Christina Hendricks in L’Wren Scott – What is this?!?! Goth’s bath-robe? Ladies smoking jacket? Yet another gown that clearly doesn’t fit her? It makes her look an alien-shade of pale, which in turn makes her hair look a wig-shade of fake and adds stumpy, lumpy and bumpy into the bargain too. And when you’re using words that sound like names for the seven dwarves to describe a dress, you know you’re in trouble.
Nicole Kidman in Nina Ricci – The other day, my boyfriend and I saw Nicole Kidman on a massive billboard advertising watches. ‘She looks baaaaaaaad,’ pronounced the boyfriend (and we’re not cool enough to use ‘bad’ to mean ‘good’). If she’s looking bad even with a SWAT team of stylists, make-up artists, lighting crews and air-brushers, it’s doubtful that she’s ever gonna look truly great on the red carpet again. Given what we’ve seen so far, this isn’t even that offensive, but the inclusion of the busy necklace on top of the already busy neckline is just bizarre. And up-close, it really does look like it was put together using off-cuts from a haberdashery.
Winona Ryder in Alberta Ferretti – If you’re thinking, ‘This looks bridal’, you’d be right. This is bridal. As in, has come from a designer’s bridal collection. I don’t understand why any celebrity would do this to themselves unless they’re so deadly desperate to wear a wedding dress that they decide the red carpet is a decent enough substitute to actually getting hitched (hey, don’t knock it, I’d probably do it if I could). The dress is actually lovely but Winona has been wearing this same finger-in-socket/how did you know I’m hearing Rachel’s coconuts knocking against each other face ever since she started doing promo for Black Swan and it’s just deeply odd. Stop it.

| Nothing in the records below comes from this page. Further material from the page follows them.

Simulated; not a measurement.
{"formula": "La2Rh5Zn12", "space_group": "R-3m", "property": "relaxed structure and formation energy", "method": {"name": "r²SCAN", "program": "dft", "known_error": "On alloys and other crystals with few anions or none in our tests, it missed measured formation enthalpies by 0.05 eV per atom and volumes by 1.5% on average. Its competing phases and elements may have used any of our builds. Put on one zero, their energies agreed within 0.13 meV per atom in nine of ten, but about one magnetic run in fifty ended in another state."}, "notes": ["A learned potential took the relaxation's first steps, and DFT finished it. No distortion of lower symmetry was looked for, except any that an order of spins or orbitals brings, so the crystal may be unstable against one.", "The hull is built from a list of measured and predicted phases of these elements, in the same method. Most of those were relaxed by a learned potential and then loosely by DFT, which in a few left the potential's cell as it was.", "In our tests the cohesive energies of 22 transition metals missed by 0.4 eV per atom on average, and a compound carries its elements' errors in proportion.", "The states at the Fermi level are averaged over about 0.1 eV.", "A label such as Rh1 counts that element's sites, in the structure's order.", "The formation energy is relative to double hcp La, fcc Rh and hcp Zn.", "Our list of phases has no other structure of this formula, so none was compared."], "structure": {"cell": {"a": 9.072, "c": 13.016}, "sites": [["La", "6c", 0, 0, 0.3251], ["Rh", "6c", 0, 0, 0.1], ["Rh", "9d", 0.5, 0, 0.5], ["Zn", "18f", 0.2834, 0, 0], ["Zn", "18h", 0.1646, 0.8354, 0.1777]], "relaxed_in": "r²SCAN", "before_relaxation": {"source": "a calculated one from the Alexandria database", "space_group": "R-3m", "cell": {"a": 9.147, "c": 13.181}, "sites": [["La", "6c", 0, 0, 0.3232], ["Rh", "6c", 0, 0, 0.1006], ["Rh", "9d", 0.5, 0, 0.5], ["Zn", "18f", 0.2854, 0, 0], ["Zn", "18h", 0.166, 0.834, 0.1789]]}}, "values": {"formation_energy_eV_per_atom": -0.426, "energy_above_hull_meV_per_atom": 94, "cohesive_energy_eV_per_atom": 3.2, "band_gap_eV": 0.0, "states_at_fermi_level_per_eV_per_atom": 0.45, "unenhanced_sommerfeld_coefficient_mJ_per_K2_per_mol_of_atoms": 1.06, "density_g_per_cm3": 8.47, "volume_Å3_per_atom": 16.28, "magnetic_order": "none", "dimensions_of_bonding": 3, "is_polar": false, "nearest_neighbours_Å": {"Rh–Zn": 2.55, "Rh–Rh": 2.6, "La–Rh": 2.93}, "neighbours": {"La": "4 Rh (1 at 2.93 and 3 at 3.33 Å) and 15 Zn at 3.22 to 3.59 Å", "Rh1": "4 Rh (1 at 2.60 and 3 at 2.76 Å), 9 Zn (3 at 2.78 and 6 at 2.88 Å) and 1 La at 2.93 Å", "Rh2": "8 Zn (4 at 2.55 and 4 at 2.61 Å), 2 Rh at 2.76 Å and 2 La at 3.33 Å [icosahedron]", "Zn1": "4 Rh (2 at 2.55 and 2 at 2.88 Å), 6 Zn (2 at 2.57, 2 at 2.67 and 2 at 2.82 Å) and 2 La at 3.28 Å [distorted icosahedron]", "Zn2": "3 Rh (2 at 2.61 and 1 at 2.78 Å), 6 Zn (4 at 2.67 and 2 at 2.82 Å) and 3 La (1 at 3.22, 1 at 3.40 and 1 at 3.59 Å)"}, "lowest_mixture_of_other_formulas": [{"formula": "LaRh2Zn3", "space_group": "P6/mmm", "share_of_atoms": 0.549, "formation_energy_eV_per_atom": -0.65, "structure_is_from": "our own calculations"}, {"formula": "RhZn3", "space_group": "I4/mmm", "share_of_atoms": 0.32, "formation_energy_eV_per_atom": -0.386, "structure_is_from": "Alexandria"}, {"formula": "La2Zn17", "space_group": "R-3m", "share_of_atoms": 0.13, "formation_energy_eV_per_atom": -0.298, "structure_is_from": "the Materials Project"}], "energy_above_that_mixture_meV_per_atom": 94}, "notes_on_the_results": {"notes": ["No lower state came from starting with parallel or opposed spins."]}, "run_times": {"relaxation_and_ground_state": ["The learned potential PET-MAD, first guess at the structure, which DFT may not use (19 atoms): 12 s on 4 vCPUs (AMD EPYC).", "r²SCAN single point, 3 runs (19 atoms): from 22 s (108 k-points, light settings) to 32 s (32 k-points, spin-polarised) on 4 vCPUs (Intel Xeon), summing to 83 s.", "r²SCAN single point, 9 runs: from 7 s (19 atoms, 400 k-points) to 22 s (19 atoms, 108 k-points, spin-polarised, light settings) on 16 vCPUs, summing to 2.4 min.", "r²SCAN relaxation (19 atoms, 112 k-points, 6 steps): 8 s on 16 vCPUs (AMD EPYC).", "r²SCAN single point with band energies (19 atoms, 175 k-points, bands at 98 k-points): 24 s on 16 vCPUs (Intel Xeon).", "Together these used 53 vCPU-minutes."]}}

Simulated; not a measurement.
{"formula": "Li2MgSi", "space_group": "P-43m", "property": "point defect", "of": {"defect": "interstitial Si"}, "method": {"name": "r²SCAN supercell at one k-point, searched from several starting structures in PBEsol, corrected for its size, and set against HSE06's band edges", "program": "VASP 6.6.1, with our DFT code for the band edges and the permittivity, and pydefect 0.10.1 for the correction"}, "notes": ["Charges from +4 to 0 were calculated, in a supercell of 64 atoms whose images lie 11.0 Å apart. There, at one mean-value k-point, away from Γ, VASP relaxed 19 defect structures with PBEsol, and then, with r²SCAN, the best at each charge that the defect held. A relaxation stops, often at its first step in the second functional, once it is predicted to gain under 4 meV more in the first or 8 meV in the second, and that gain is counted. One that runs out of steps may have up to 50 meV left. The size correction (after Kumagai and Oba) uses a static permittivity of 25, from our DFT code's perturbation theory with r²SCAN. That functional gives this crystal a direct gap of only 0.46 eV, so the permittivity is a rough one, from a coarse k-mesh that avoids the points of high symmetry.", "Aligned by the mean electrostatic potential, HSE06's valence-band top lies 0.18 eV below r²SCAN's, and its conduction-band bottom 0.04 eV below r²SCAN's, whose gap is 0.36 eV with the supercell's settings. Unless it is said below, a deep level stays put while those edges move, so its depth changes by that edge's shift.", "The remaining notes are on the crystal's structure and ground state.", "A real form can lie above another if it is made at high pressure or temperature. DFT can also misrank two forms, as r²SCAN puts rutile above anatase, and hcp Co above bcc."], "caution": "Some of these results are doubtful; see the notes after them.", "structure": {"cell": {"a": 6.348}, "sites": [["Li", "1a", 0, 0, 0], ["Li", "3d", 0.5, 0, 0], ["Li", "4e", 0.227, 0.227, 0.227], ["Mg", "1b", 0.5, 0.5, 0.5], ["Mg", "3c", 0, 0.5, 0.5], ["Si", "4e", 0.7526, 0.7526, 0.7526]], "relaxed_in": "r²SCAN", "starting_structure": "a calculated one from the Materials Project"}, "values": {"host_band_gap_eV": 0.49, "stable_charges": [1, 0], "further_charges_may_be_stable": true, "transition_levels": [{"charges": "+1/0", "above_valence_band_eV": 0.13, "below_conduction_band_eV": 0.37}], "formation_energy_with_fermi_level_at_valence_band_top_eV": {"+2": 3.15, "+1": 2.96, "0": 3.08}, "formation_energy_with_fermi_level_in_mid_gap_eV": 3.08, "growth_for_these_energies": {"favours_the_defect": "most", "chemical_potentials_from_elements_at_0_K_eV": {"Si": -0.06}, "in_equilibrium_with": ["solid Li₁₂Si₇ from the Materials Project", "solid Mg₂Si from the Materials Project"]}, "opposite_growth": {"chemical_potentials_from_elements_at_0_K_eV": {"Si": -0.79}, "in_equilibrium_with": ["solid Li₁₄MgSi₄ from the Materials Project", "solid LiMg₂ from the Materials Project"], "adds_to_formation_energy_eV": 0.73}, "unpaired_electrons": {"+1": 1, "0": 0}}, "ground_state": {"method": "r²SCAN", "program": "our DFT code", "energy_above_hull_meV_per_atom": 7, "magnetic_order": "none"}, "notes_on_the_results": {"notes": ["At a charge of +1, with one unpaired electron and 39% of the atoms' spin on one Si and one Li, it has 5 Li at 2.30 to 2.85 Å, 2 Si at 2.38 to 2.51 Å and 2 Mg at 2.59 to 2.88 Å, and 2 Li atoms have moved 1.1 to 1.2 Å away from it. At a charge of 0, it has 5 Li at 2.27 to 2.66 Å, 2 Si at 2.38 to 2.53 Å and 1 Mg at 2.56 Å, and 2 Li atoms have moved 1.0 to 1.2 Å away from it.", "At a charge of +2 it or the atoms near it can rearrange, but the best such structure that was found misses being stable by 0.19 eV where it comes nearest: it has 3 Li at 2.22 to 2.33 Å and 2 Si at 2.36 to 2.40 Å, and one Li atom has moved 1.1 Å away from it.", "From its element at 0 K, whatever else that would form, it costs 0.06 eV less.", "No run was made at a negative charge, since the search stops where PBEsol shows no level of the defect's own for more electrons, so such a state isn't ruled out.", "With the Fermi level at the valence-band top, the formation energy is 4.60 eV at a charge of +4. By these runs that charge is never stable, and in a larger cell the defect may not keep it.", "The level (+1/0) lies inside r²SCAN's own valence band, and would leave the gap if it moved with that edge to HSE06's. Each charge's spin was chosen at a k-point that splits degenerate levels, and in PBEsol unless another came close there, so a higher one may be the true one. Only its likeliest places were calculated, so a lower one may have been missed. Only the nearest neighbours are listed, so longer bonds may be left out.", "The remaining notes are on the crystal's structure and ground state.", "The crystal lies 7 meV per atom above another structure of this formula, one from our own calculations in space group P6_3mc.", "In r²SCAN, a gap as narrow as this crystal's is often half the real one, or less."], "on_the_method": {"known_error": "This sort of defect wasn't checked systematically, but donors' levels deeper than 0.1 eV were 0.4 eV from measured ones on average, and anion vacancies' 0.6 eV; formation energies were 0.5 eV off for Schottky and Frenkel pairs, nearly all in halides, and a like calculation of neutral oxygen vacancies was 0.8 eV off."}}, "run_times": {"this_property": ["Our DFT code, r²SCAN single point (16 atoms, 54 k-points): 8 s on 4 vCPUs (AMD EPYC).", "Our DFT code, HSE06 single point with band energies (16 atoms, 54 k-points, bands at 2 k-points): 37 s on 16 vCPUs (AMD EPYC).", "Our DFT code, r²SCAN single point with band energies (16 atoms, 5×5×5 k-mesh, bands at 4 k-points): 8 s on 4 vCPUs (AMD EPYC).", "Our DFT code, r²SCAN DFPT permittivity and Born charges with their ground state (16 atoms, 32 k-points): 2.0 min on 4 vCPUs (AMD EPYC).", "Our DFT code, r²SCAN DFPT Γ-point phonons with their ground state (16 atoms, 32 k-points): 2.8 min on 16 vCPUs (AMD EPYC).", "pydefect, finite-size charge corrections, 17 runs: 2 to 3 s each on 4 vCPUs (AMD EPYC), summing to 42 s.", "Its runs, timed or not, include those on the perfect crystal, and any on an element, but not those behind its hull of competing phases."]}}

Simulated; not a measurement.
{"formula": "Ba2Pt4ZnGe3", "space_group": "P-4m2", "property": "optical response and colour of a metal", "method": {"name": "r²SCAN", "program": "dft", "known_error": "In our tests on 21 metals, its reflectance near 633 nm missed the measured one by 4 percentage points in the median, but by 19 to 28 in copper, TiN and AuAl₂, and in an earlier test by 38 in VN."}, "notes": ["The spectrum is that of independent particles, without local fields or spin–orbit coupling. The free electrons' damping isn't calculated, but taken as 0.1 eV. The transitions between bands are smeared by 0.1 eV, and their lifetimes, which would smooth peaks and dips, are left out.", "A reflectance is a flat surface's at normal incidence, and the colour is that of its mirror reflection in daylight. They and ε are means over polarisations. The film is free-standing and has that mean ε, and the sunlight is AM1.5G. The sphere is far smaller than the wavelength, and a value for a range is a mean over photon energy.", "The lowest plasmon is taken as the first energy at which ε₁ rises through zero with an ε₂ under 2, or under 5 if that zero is sharp. The strongest peak of energy loss can lie far higher. Over 8 eV ε₁ often grazes zero, so the plasmon can be many eV wide, and another zero could have counted. Its energy hasn't been tested against measurement."], "structure": {"cell": {"a": 4.51, "c": 10.225}, "sites": [["Ba", "2g", 0, 0.5, 0.2534], ["Pt", "1a", 0, 0, 0], ["Pt", "1b", 0.5, 0.5, 0], ["Pt", "2g", 0, 0.5, 0.6238], ["Zn", "1c", 0.5, 0.5, 0.5], ["Ge", "1d", 0, 0, 0.5], ["Ge", "2g", 0, 0.5, 0.8794]], "relaxed_in": "r²SCAN", "starting_structure": "a calculated one from the Alexandria database"}, "values": {"unscreened_plasma_energy_of_free_electrons_eV": 4.25, "least_unscreened_plasma_energy_over_polarisations_eV": 3.35, "polarisation_of_plasmon_and_onset": "across c", "lowest_plasmon_eV": 12.51, "interband_onset_eV": null, "reflectance_percent": {"450 nm": 42, "550 nm": 54, "633 nm": 53, "650 nm": 54}, "permittivity_at_633_nm": {"ε1": -2.9, "ε2": 13}, "interband_ε2": {"0.5 eV": 69, "0.75 eV": 43, "1 eV": 27, "1.25 eV": 18, "1.5 eV": 17, "2 eV": 12, "3 eV": 8.6, "5 eV": 6.0}, "plasmonic_quality_−ε1/ε2_at_633_nm": 0.23, "colour_CIELAB": {"L*": 78, "a*": -5, "b*": 10, "C*": 11}, "sunlight_absorbed_by_an_opaque_piece_percent": 41, "daylight_through_a_10_nm_film_percent": 32, "width_of_hyperbolic_range_eV": 0.0, "absorption_of_a_small_sphere_in_water_um2_per_um3": {"400 to 700 nm": 25, "700 to 1350 nm": 7.1}, "mean_interband_ε2_from_800_to_2500_nm": 32}, "ground_state": {"method": "r²SCAN", "program": "dft", "energy_above_hull_meV_per_atom": 66, "magnetic_order": "none"}, "notes_on_the_results": {"notes": ["The free electrons' plasma energy is 4.25 eV (4.6 across c and 3.3 along c). The plasmon is given for light polarised across c, where the crystal conducts best. That polarisation's ε₁ first rises through zero at 1.89 eV, but with an ε₂ of 13 that is too damped to count as a plasmon. The lowest zero that is sharp, or has little loss, is the plasmon at 12.51 eV.", "For light polarised across c, the ε₂ of the transitions between bands is already over 1 at 0.3 eV, the lowest energy that is looked at, so no onset is given. A clear window, in which it stays under 1 just above the plasmon, is looked for only where the plasmon lies under 5 eV.", "At 633 nm, by axis, ε is 1.2 + 13i across c and −11 + 12i along c. Depending on the polarisation, it reflects 45% across c and 69% along c, a contrast of 23 points by the unrounded values.", "The absorption of a small sphere of it in water has no strong, clear peak between 0.5 and 5 eV, but rises to 55 μm² per μm³ by 5 eV. The sphere's plasmon needs ε₁ near −3.5 and a small ε₂.", "From 3.50 eV to 4.30 eV, ε₁ is negative for one polarisation and positive for another, and that is the widest of several such stretches. But to count as hyperbolic it has to be larger in size than ε₂ in both, and no such range is 0.05 eV wide. Within that stretch it comes nearest at 3.80 eV, where ε is −0.98 + 8.0i across c and 2.1 + 5.1i along c."]}, "run_times": {"this_property": ["r²SCAN single point with independent-particle optics (10 atoms, 294 k-points, 147-point k-mesh for the optics, 167 bands, k·p interpolation between the k-points): 1.9 min on 4 vCPUs (AMD EPYC)."]}}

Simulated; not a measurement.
{"formula": "FeZrTe2", "space_group": "Pmna", "property": "relaxed structure and formation energy", "method": {"name": "r²SCAN+rVV10", "program": "dft", "known_error": "On layered crystals in our tests, it missed measured formation enthalpies by 0.08 eV per atom and volumes by 1.9% on average. Its competing phases and elements may have used any of our builds. Put on one zero, their energies agreed within 0.13 meV per atom in nine of ten, but about one magnetic run in fifty ended in another state."}, "notes": ["A learned potential took the relaxation's first steps, and DFT finished it. No distortion of lower symmetry was looked for, except any that an order of spins or orbitals brings, so the crystal may be unstable against one.", "The values with spin–orbit coupling rest on a further run, with no atom moved and the spins started along c. All the others leave it out.", "The hull is built from a list of measured and predicted phases of these elements, in the same method. Most of those were relaxed by a learned potential and then loosely by DFT, which in a few left the potential's cell as it was.", "In our tests the cohesive energies of 22 transition metals missed by 0.4 eV per atom on average, and a compound carries its elements' errors in proportion.", "The states at the Fermi level are averaged over about 0.1 eV.", "A label such as Te1 counts that element's sites, in the structure's order.", "Our list of phases has no other structure of this formula, so none was compared.", "r²SCAN+rVV10 can give a metal moments that are too large, or that the real one lacks, and can choose the wrong order.", "r²SCAN puts the magnetic metals Cr, Fe and Co too low in energy beside many of their compounds, so this crystal's energy above the hull may be too high."], "values": {"formation_energy_eV_per_atom": -0.621, "energy_above_hull_meV_per_atom": 171, "cohesive_energy_eV_per_atom": 4.6, "band_gap_eV": 0.0, "states_at_fermi_level_per_eV_per_atom": 0.48, "unenhanced_sommerfeld_coefficient_mJ_per_K2_per_mol_of_atoms": 1.13, "density_g_per_cm3": 6.51, "volume_Å3_per_atom": 25.64, "magnetic_order": "antiferromagnetic", "kind_of_order_is_decided_in_this_method": true, "net_moment_μB_per_formula_unit": 0.0, "formation_energy_with_spin_orbit_eV_per_atom": -0.614, "band_gap_with_spin_orbit_eV": 0.0, "states_at_fermi_level_with_spin_orbit_per_eV_per_atom": 0.48, "dimensions_of_bonding": 2, "is_polar": false, "nearest_neighbours_Å": {"Fe–Te": 2.58, "Fe–Zr": 2.75}, "neighbours": {"Fe": "4 Te (2 at 2.58, 1 at 2.65 and 1 at 2.68 Å), 4 Zr (2 at 2.75 and 2 at 3.16 Å) and 1 Fe at 2.93 Å [FeTe₄ tetrahedron, angles 99 to 117°]", "Zr": "4 Fe (2 at 2.75 and 2 at 3.16 Å), 6 Te (2 at 2.94, 2 at 2.97 and 2 at 3.22 Å) and 3 Zr (2 at 3.36 and 1 at 3.68 Å) [ZrTe₆ octahedron, angles 80 to 103°]", "Te1": "2 Fe at 2.58 Å (116° apart) and 2 Zr at 2.97 Å", "Te2": "2 Fe at 2.65 and 2.68 Å and 4 Zr (2 at 2.94 and 2 at 3.22 Å)"}, "lowest_mixture_of_other_formulas": [{"formula": "ZrTe2", "space_group": "P-3m1", "share_of_atoms": 0.75, "formation_energy_eV_per_atom": -1.057, "structure_is_from": "the Materials Project"}, {"formula": "Fe", "share_of_atoms": 0.25}], "energy_above_that_mixture_meV_per_atom": 171}, "structure": {"cell": {"a": 8.321, "b": 7.412, "c": 6.651}, "sites": [["Fe", "4h", 0, 0.1449, 0.1494], ["Zr", "4e", 0.2791, 0, 0], ["Te", "4g", 0.25, 0.3303, 0.25], ["Te", "4h", 0, 0.2067, 0.7574]], "relaxed_in": "r²SCAN+rVV10", "before_relaxation": {"source": "a calculated one from the Alexandria database", "space_group": "Pmna", "cell": {"a": 8.195, "b": 7.743, "c": 6.694}, "sites": [["Fe", "4h", 0, 0.1288, 0.1524], ["Zr", "4e", 0.2867, 0, 0], ["Te", "4g", 0.25, 0.3145, 0.25], ["Te", "4h", 0, 0.2053, 0.7668]]}}, "notes_on_the_results": {"notes": ["Through its 4 Te, Fe shares faces with 2 Zr, edges with 1 Fe and 2 Zr, and corners with 2 Fe (Fe–Te–Fe 116°) and 2 Zr. Through its 6 Te, Zr shares faces with 2 Fe and 2 Zr, edges with 2 Fe and 2 Zr, and corners with 2 Fe and 4 Zr (Zr–Te–Zr 120°).", "The strongest bonds, judged by their lengths, form layers, and the shortest contact between those is Te–Te at 4.01 Å.", "The formation energy is relative to ferromagnetic bcc Fe, ω-Zr (lower in r²SCAN+rVV10 than its usual form) and trigonal Te."]}, "run_times": {"relaxation_and_ground_state": ["The learned potential PET-OMat, first guess at the structure, which DFT may not use (16 atoms): 8 s on 4 vCPUs (Intel Xeon).", "r²SCAN+rVV10 single point (16 atoms, 24 k-points, spin-polarised): 3.2 min on 4 vCPUs (Intel Xeon).", "r²SCAN+rVV10 single point, 2 runs (16 atoms, 96 k-points, spin-polarised, light settings): 48 to 58 s each on 16 vCPUs (Intel Xeon).", "r²SCAN+rVV10 relaxation, 13 runs (spin-polarised): from 49 s (16 atoms, 96 k-points, 2 steps) to 5.5 min (32 atoms, 60 k-points, 9 steps) on 16 vCPUs (Intel Xeon), summing to 30 min.", "r²SCAN+rVV10 single point, 27 runs (light settings): from 6 s (16 atoms, 96 k-points) to 2.7 min (32 atoms, 48 k-points, spin-polarised) on 16 vCPUs (Intel Xeon), summing to 19 min.", "r²SCAN+rVV10 single point with band energies (32 atoms, 120 k-points, bands at 86 k-points, spin-polarised): 5.0 min on 16 vCPUs (Intel Xeon).", "r²SCAN+rVV10 single point with density of states (32 atoms, 30 k-points, 240-point k-mesh for the density of states, spin-polarised): 91 s on 16 vCPUs (Intel Xeon).", "r²SCAN+rVV10+SOC single point with density of states (32 atoms, 30 k-points, 240-point k-mesh for the density of states): 8.3 min on 16 vCPUs (Intel Xeon).", "Together these used 18 vCPU-hours."]}}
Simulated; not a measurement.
{"formula": "Cu3Ni(OH)6Cl2", "space_group": "R-3m", "property": "orbital make-up of the electronic states", "method": {"name": "r²SCAN+U (U = 3 eV on Cu and 2.4 eV on Ni), with Löwdin's projections of the states", "program": "our DFT code", "known_error": "In our tests on eleven compounds of Cr to Ni, VASP's U, which acts on other orbitals than our DFT code's, gave the d states 1 to 9 points more of the valence edge, in one made the lowest empty state another band's, and moved the d states' centre up by up to 0.4 eV and the anion's p down by up to 0.6 in the five where those were compared, while another choice of orbitals often changes a share by 10 to 60% of itself."}, "notes": ["Our DFT code projects the states on free atoms' orbitals, made orthogonal by Löwdin's method, and our own script averages over energy, so counts and shares are approximate.", "A shell's centre is the mean energy of the middle 80% of its filled states, over all its element's atoms, and its marks are the means around their 10% and 90% points. Its count includes its share of the bonds, so a formally empty shell has one too.", "What a shell has below the lowest energy that is counted, as in the 2s bands of N, O and F, is left out, so its count can be short.", "Energies are from the valence-band top, and states are counted down to −12 eV. A shell may have gaps between its marks, so its centre is a mean and needn't be a level. Weight in a distant band can pull a mark far out, and the centre too.", "The U lowers the filled states of the shell that it acts on and raises the empty ones, so these figures depend on its size.", "The shares of the highest filled and the lowest empty state are means over any states that are degenerate with them. Those within 0.3 eV can differ, since a flatter band nearby can outweigh that state.", "The rest of the states lies in shells that aren't named, such as most elements' outer s, or in no orbital, as between the atoms. Most metals' empty p shells aren't projected on, so their neighbours' counts and shares take in part of that weight.", "The remaining notes are on the crystal's structure and ground state.", "A non-collinear magnetic order, of which none was calculated, may be lower.", "In our tests on ten oxides and oxychlorides of divalent Cu, the gap in r²SCAN with a U missed measured ones by 0.4 eV on average, and was from 1.0 too narrow to 0.4 too wide.", "r²SCAN+U can choose the wrong magnetic order, or give one to a crystal that really has none.", "Where Cu is beyond divalent, the gap and the moments can be false: r²SCAN with a U gave both to LaCuO₃, whose films are paramagnetic metals (Wang et al., arXiv:2504.07369, 2025)."], "caution": "The crystal's structure or ground state is in some doubt; see the notes after the results.", "structure": {"cell": {"a": 6.865, "c": 13.764}, "sites": [["Cu", "9d", 0.5, 0, 0.5], ["Ni", "3a", 0, 0, 0], ["O", "18h", 0.1261, 0.8739, 0.1047], ["H", "18h", 0.1327, 0.8673, 0.5915], ["Cl", "6c", 0, 0, 0.3088]], "relaxed_in": "r²SCAN+U (U = 3 eV on Cu and 2.4 eV on Ni)", "starting_structure": "a calculated one from the Materials Project"}, "values": {"filled_shells": {"Cu 3d": {"electrons_per_atom": 9.2, "centre_eV": -3.32, "lower_mark_eV": -5.5, "upper_mark_eV": -1.5}, "Ni 3d": {"electrons_per_atom": 8.2, "centre_eV": -2.26, "lower_mark_eV": -5.1, "upper_mark_eV": -0.8}, "O 2p": {"electrons_per_atom": 5.1, "centre_eV": -3.8, "lower_mark_eV": -7.0, "upper_mark_eV": -0.9}, "H 1s": {"electrons_per_atom": 0.3, "centre_eV": -6.19, "lower_mark_eV": -7.7, "upper_mark_eV": -2.7}, "Cl 3p": {"electrons_per_atom": 5.6, "centre_eV": -1.61, "lower_mark_eV": -3.7, "upper_mark_eV": -0.5}}, "shares_within_0.3_eV_of_the_valence_band_top_percent": {"O 2p": 62, "Ni 3d": 14, "Cu 3d": 13, "Cl 3p": 9, "the rest": 2}, "shares_within_0.3_eV_of_the_conduction_band_bottom_percent": {"Cu 3d": 71, "O 2p": 21, "Cl 3p": 1, "the rest": 6}, "shares_of_the_highest_filled_state_percent": {"O 2p": 72, "Ni 3d": 18, "Cu 3d": 8, "Cl 3p": 1, "the rest": 1}, "shares_of_the_lowest_empty_state_percent": {"Cu 3d": 73, "O 2p": 19, "Cl 3p": 1, "H 1s": 1, "the rest": 7}}, "ground_state": {"method": "r²SCAN+U", "program": "our DFT code", "energy_above_hull_meV_per_atom": 0, "magnetic_order": "antiferromagnetic"}, "notes_on_the_results": {"notes": ["The remaining notes are on the crystal's structure and ground state.", "In its magnetic order, a distortion shifts atoms by up to 0.01 Å, which is averaged out in the structure that is given.", "The electrons with a U may settle in several states, and this is the lowest that a search found in this cell."]}, "run_times": {"this_property": ["Our DFT code, r²SCAN+U single point with density of states (36 atoms, 60 k-points, 560-point k-mesh for the density of states, spin-polarised): 6.4 min on 16 vCPUs (AMD EPYC)."]}}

Paz de la Huerta – Cripes, how many parts of her body did Paz dip in chocolate? Tight-fitting brown dress = chocolate body. Strange brown tips to her hair = more chocolate-dipping action. Brown-smeared lips = why’s Willy Wonka not sucked her up a pipe or drowned her in a vat of chocolate yet? Final thought – what’s shinier, the dress or Paz’s face?! Even the leopard-print lining can’t save you now.